--- Extracted text ---
● ● ● ●
Each of these domains can be decomposed into individual microservices within each bounded context of the domain. For example, the Power Domain would contain microservices that represent solar panels, battery packs, and power processors. Each of these microservices contains properties and methods which define the service and what it can do. The next step is to define the relationships between these microservices, if any. Ideally, microservices are not coupled at all so that there are no dependencies. As such, the microservices can iterate as fast as needed. See here for more information on how to design the system using this pattern.

 

Azure services for Mission Planning

 

Now that we’ve defined what the microservices need to be, we can now turn our attention to building them. For that, we’ll need product management tools, code development tools, testing, security, a means to containerize, orchestrate, monitor, and observe the microservices, and a means to host them in the cloud.
● ● ● ●
--- Problem to work on ---
According to the mission planning text, microservices representing which three things would the Power Domain contain?
● ● ● ●
DFT results

At the DFT (PBEsol) level, F substituting for O (site 1 of 2) in NaLiNb2O6 in R3 (1 in 24) shows a lattice constant a of 5.299 Å, a c-axis length of 14.85 Å, a mean dopant–nearest-neighbour distance of 2.168 Å and a relative change in mean atomic volume of 0.846 %.

At the DFT (r2SCAN) level, Ag substituting for Si (site 2 of 2) in SnSi3O8 in Cmmm (1 in 6) shows a lattice constant a of 6.187 Å, a cell parameter along the b axis of 6.462 Å, a c-axis length of 5.696 Å, a mean dopant-site bond length (CN = 6) of 2.032 Å and a relative change in mean atomic volume of 7.628 %.

According to DFT (r2SCAN), thorium oxide sulfide (ThOS) in No. 129 has a lattice constant a of 3.977 Å, a c-axis length of 6.773 Å, a ρ of 8.684 g/cm^3, a nearest-neighbor distance averaged over all atoms of 2.596 Å and an average distance from S to its 13 nearest neighbors of 3.169 Å. When it is measured, a = 3.96, c = 6.75 Å (PbFCl type) and the density is 8.78 g/cm³ (PbFCl type, X-ray density).

According to rVV10, CoPd5I2 in No. 139 has a lattice constant a of 4.053 Å, a c-axis length of 20.26 Å, a ρ of 8.432 g/cm^3, a nearest-neighbor distance averaged over all atoms of 2.751 Å and an average interlayer spacing of 10.13 Å.

According to DFT (PBE), the point defect C_N in HfZrN2 in No. 187 (5.56% C) has a lattice constant a of 3.176 Å, a c-axis length of 5.476 Å, a mean dopant-site bond length (CN = 6) of 2.283 Å and a relative change in mean atomic volume of 0.394 %.

According to DFT (r2SCAN), Mg2AlN2I in I-4m2 has a lattice constant a of 3.905 Å and a c-axis length of 11.50 Å.

According to DFT (PBE), the point defect Br_I (3-fold site) in YPd3N2I2 in No. 9 (1 in 8) has a lattice constant a of 11.04 Å, a cell parameter along the b axis of 11.51 Å, a c-axis length of 5.912 Å, a mean dopant-site bond length (CN = 2) of 2.736 Å and a relative change in mean atomic volume of -0.803 %.

At the PBE+D3(BJ) level, the point defect Ga_Sn (site 2 of 2) in ZrTiSn2S8 in No. 156 (1 in 6) shows a lattice constant a of 3.573 Å, a c-axis length of 22.57 Å, a mean dopant-site bond length (CN = 6) of 2.473 Å and a relative change in mean atomic volume of -2.322 %.

According to PBE+D3(BJ), Sb4Se3Te3 in Pm has a lattice constant a of 11.66 Å, a cell parameter along the b axis of 4.104 Å, a c-axis length of 12.21 Å, a ρ of 6.289 g/cm^3, a nearest-neighbor distance averaged over all atoms of 2.774 Å and an angle β between the conventional lattice vectors a and c of 90.16 deg.

At the PBE+D3(BJ) level, the point defect P_S (site 2 of 7) in W4S7Se in No. 6 (14.3% P) shows a lattice constant a of 5.512 Å, a cell parameter along the b axis of 3.181 Å, a c-axis length of 11.96 Å, a mean dopant-site bond length (CN = 3) of 2.423 Å and a relative change in mean atomic volume of -1.401 %.

At the DFT (PBEsol) level, In3GaTe4 in No. 2 shows a lattice constant a of 4.298 Å, a cell parameter along the b axis of 7.432 Å, a c-axis length of 7.440 Å, a ρ of 6.840 g/cm^3, a nearest-neighbor distance averaged over all atoms of 3.005 Å and a minimum nearest-neighbour distance of 2.975 Å.

According to DFT (PBEsol), CuAu-ordered InGaP2 has a lattice constant a of 3.987 Å and a c-axis length of 5.689 Å.

At the DFT (PBEsol) level, Ga substituting for Pb (site 2 of 3) in Pb3ZrTi2O9 in P4mm (1 in 6) shows a lattice constant a of 3.907 Å, a c-axis length of 12.99 Å, a mean dopant-site bond length (CN = 4) of 2.115 Å and a relative change in mean atomic volume of 0.644 %.

At the DFT (PBEsol) level, the point defect Sb_As in tantalum monoarsenide (TaAs) in No. 109 (1 in 18) shows a lattice constant a of 3.446 Å, a c-axis length of 11.65 Å, a mean dopant-site bond length (CN = 6) of 2.702 Å and a relative change in mean atomic volume of 1.108 %.

According to DFT (PBEsol), SnGe4C in No. 8 has a lattice constant a of 20.33 Å, a cell parameter along the b axis of 3.850 Å, a c-axis length of 6.706 Å, a ρ of 5.644 g/cm^3, a nearest-neighbor distance averaged over all atoms of 2.262 Å and an angle β between the conventional lattice vectors a and c of 109.2 deg.

According to DFT (r2SCAN), AlSc4N5 in No. 166 has a lattice constant a of 3.125 Å and a c-axis length of 38.14 Å.

According to DFT (PBE), N substituting for O (site 1 of 2) in SnSiO4 in C2221 (1 in 16) has a lattice constant a of 7.501 Å, a cell parameter along the b axis of 7.462 Å, a c-axis length of 7.570 Å, a mean dopant–nearest-neighbour distance of 1.750 Å and a relative change in mean atomic volume of 0.851 %.

According to DFT (PBEsol), Si2CGe in No. 25 has a lattice constant a of 3.413 Å, a cell parameter along the b axis of 7.087 Å and a c-axis length of 9.906 Å.

According to DFT (PBE), Ag3CuI4 in No. 215 has a lattice constant a of 6.488 Å.

According to DFT (PBEsol), C substituting for N in wurtzite GaN in P63mc (1 in 18) has a lattice constant a of 3.183 Å, a c-axis length of 5.209 Å, a mean dopant-site bond length (CN = 4) of 1.952 Å and a relative change in mean atomic volume of 0.600 %.

According to DFT (r2SCAN), δ-Pd2Al3 in P-3m1 has a lattice constant a of 4.204 Å and a c-axis length of 5.190 Å. Measurements on it find a = 4.216, c = 5.166 Å (hexagonal, X-ray diffraction).

At the DFT (PBEsol) level, the point defect N_O (site 2 of 3) in tantalum(V) oxide (Ta2O5) in No. 59 (5% N) shows a lattice constant a of 3.846 Å, a cell parameter along the b axis of 13.03 Å, a c-axis length of 3.880 Å, a mean dopant-site bond length (CN = 2) of 1.975 Å and a relative change in mean atomic volume of 0.490 %.

At the rev-vdW-DF2 level, TiMoS4 in No. 187 shows a lattice constant a of 3.239 Å and a c-axis length of 12.11 Å.

At the DFT (PBEsol) level, Zn substituting for Al (site 1 of 2) in In2AlN2As in Pm (1 in 4) shows a lattice constant a of 6.456 Å, a cell parameter along the b axis of 3.485 Å, a c-axis length of 9.041 Å, a mean dopant-site bond length (CN = 3) of 2.171 Å and a relative change in mean atomic volume of 0.138 %.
● ● ● ●
--- Exercise solution ---
Solar panels, battery packs, and power processors.